Here's a summary of good governance good practice:

  • Your committee are responsible for taking care of the organisation of your group. They are your governing body and everything that your committee does is referred to as governance.
  • On the whole committee members will be volunteers and as such they will not receive payment for their duties. Travel expenses are usually the exception and occasional one-off payments for a particular job (if they are considered the best person to carry out that job) may be permissible, but in general it is not considered good practice. If your group is a registered charity then there are very specific guidelines about remuneration for Charity Trustees and you are advised to check this.
  • Your committee or governing body are responsible for :-

- giving your group direction - planning its development, monitoring and reviewing   progress

- keeping your group within the law - such as making sure that your group is registered for PVG checks if there are volunteers or staff who work closely and regularly with children 

- managing people - recruiting and supporting volunteers/staff 

- being accountable - ensuring your group has the appropriate policies and procedures in place and that the required reporting is carried out

- managing your group's resources - keeping financial records and abiding by grant conditions etc  

- managing itself - ensuring regular and effective meetings and making sure that the committee work together for the good of the group as a whole

  • Your group’s legal structure and whether or not you are registered as a charity, will largely dictate the legal responsibiities of your group. All committee members – your Directors or charity Trustees – have a legal obligation to make sure these duties are fulfilled.

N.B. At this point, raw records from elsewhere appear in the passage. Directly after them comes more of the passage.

Properties predicted by machine learning for possibly hypothetical materials:

According to ML-r²SCAN+rVV10 shifted to the HSE06 gap, CsLiCaPo2 (I-4m2) has a RI at 589 nm (polarization ⊥ c) of 2.5.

Estimates, from a fitted model

ML-estimated Debye characteristic temperature [K]
CaMn(BiO₃)₂ 329
TmOs2 272
strontium aluminum gallium germanide (SrAl₀.₂₅Ga₀.₇₅Ge) 273
CoGa2(Sb2O7)2 (P-1) 520
MgBeZnAs2 361
CaCu₄Au intermetallic 286
B0.1C0.9Cu 372
SrZnCu4 279
Ho2Pd2In 218
ZrFe₀.₂₅Co₁.₇₅ intermetallic 372
gallium germanide (GaGe) 291
ZnInPO 330
cubic Ni₀.₃Pd₀.₇ intermetallic (Fm3̄m) 316
Mn₄₁Mo₈ intermetallic 419
NdPd2Mo2 234
Ti₆AlSiN₄ 721
LaGa₃Ni intermetallic 304
niobium tungsten selenide (Nb₀.₈₄W₀.₁₆Se₂) 233
LiAsPt 221
IrSiRh 323
VTeO 228
zinc cobalt oxide (Zn₀.₉₂Co₀.₀₈O) 421
KZnBi intermetallic 171
monoclinic Ho₇Bi₃ intermetallic (P2₁/m) 187
CaFe₂As₁.₉₄P₀.₀₆ 253
rhodium selenide (Rh₇Se₃) 304
potassium magnesium phosphide (K₄MgP₂) 228
tetragonal Mg₂AlGa₄ intermetallic (I4/mmm) 303
Ba₃W₂ intermetallic 118
Al4GaTe5 191
cubic W₃Sn intermetallic (Pm3̄n) 350
Cs₃CeMn₃AgS₇ 206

  • In theory anyone over the age of 16 years in Scotland could become a committee member although certain people are disbarred from joining the governing body of a registered charity or a Company Ltd by Guarantee or a Community Interest Company.

The Role of the Chairperson

Your Chairperson plays a key role in making the committee work together effectively . Most people assume that the chair is there simply to keep meetings in order, but the responsibilities of the Chairperson include much more than this.

Your group’s chair person has a managerial role within your group and should be the one to:

- liaise with the Treasurer and Secretary 

- consult with committee members as necessary 

- ensure that staff and volunteers are supervised and supported. 

- take overall responsibility for legal, health and safety and insurance matters 

- act as representative and spokesperson for the group

The Role of the Vice-Chairperson

The role of the Vice-Chairperson is to deputise for the Chairperson in their absence, adopting his or her responsibilities and authority, and to co-operate with the Chairperson to encourage and promote the work of the organisation and Management Committee.

The Role of the Secretary

Whilst the Chairperson is responsible for the smooth and fair running of your group, the Secretary is responsible for keeping people informed of the group’s activities and their main duty is the day-to-day running of the group. The exact work and the amount of work they are required to do, will depend on the size and nature of the organisation, on your group’s legal structure and whether or not you are a registered charity.

The Role of the Treasurer

A good Treasurer performs a vital PR role because how a group handles its finances has a direct bearing on how it is perceived both by the public and by funders.  Sound financial management makes an organisation more credible and the role of the Treasurer all the more important.

The main duties are to keep accurate records of all financial transactions, both income and expenses, to manage petty cash, sign cheques and retain safe keeping of the cheque book. If your group is a Company Ltd by Guarantee, a Community Intertest Company, or if your group has charitable status, keeping the finances in order is a LEGAL duty.

Sub-committee groups

From time to time it may be appropriate for a committee to set up a sub group or steering group to develop a specific project or activity. For example, a community council may wish to consider undertaking a redevelopment project in its area, and as the new project begins to gather momentum and become a significant part of the community council's activity, it is time to consider setting up a sub group to manage and develop it, rather than allow the new project to occupy the time of the full committee. Similarly a sub group may be the best way of undertaking large-scale fundraising for a particular purpose.

Minutes of Meetings

Minutes are a record of what happened at a meeting. They document attendance, agreements reached, decisions made and actions to be taken. They also serve to inform committee members who were unable to attend, as well as the rest of the community, agencies etc., of the business covered at the meeting.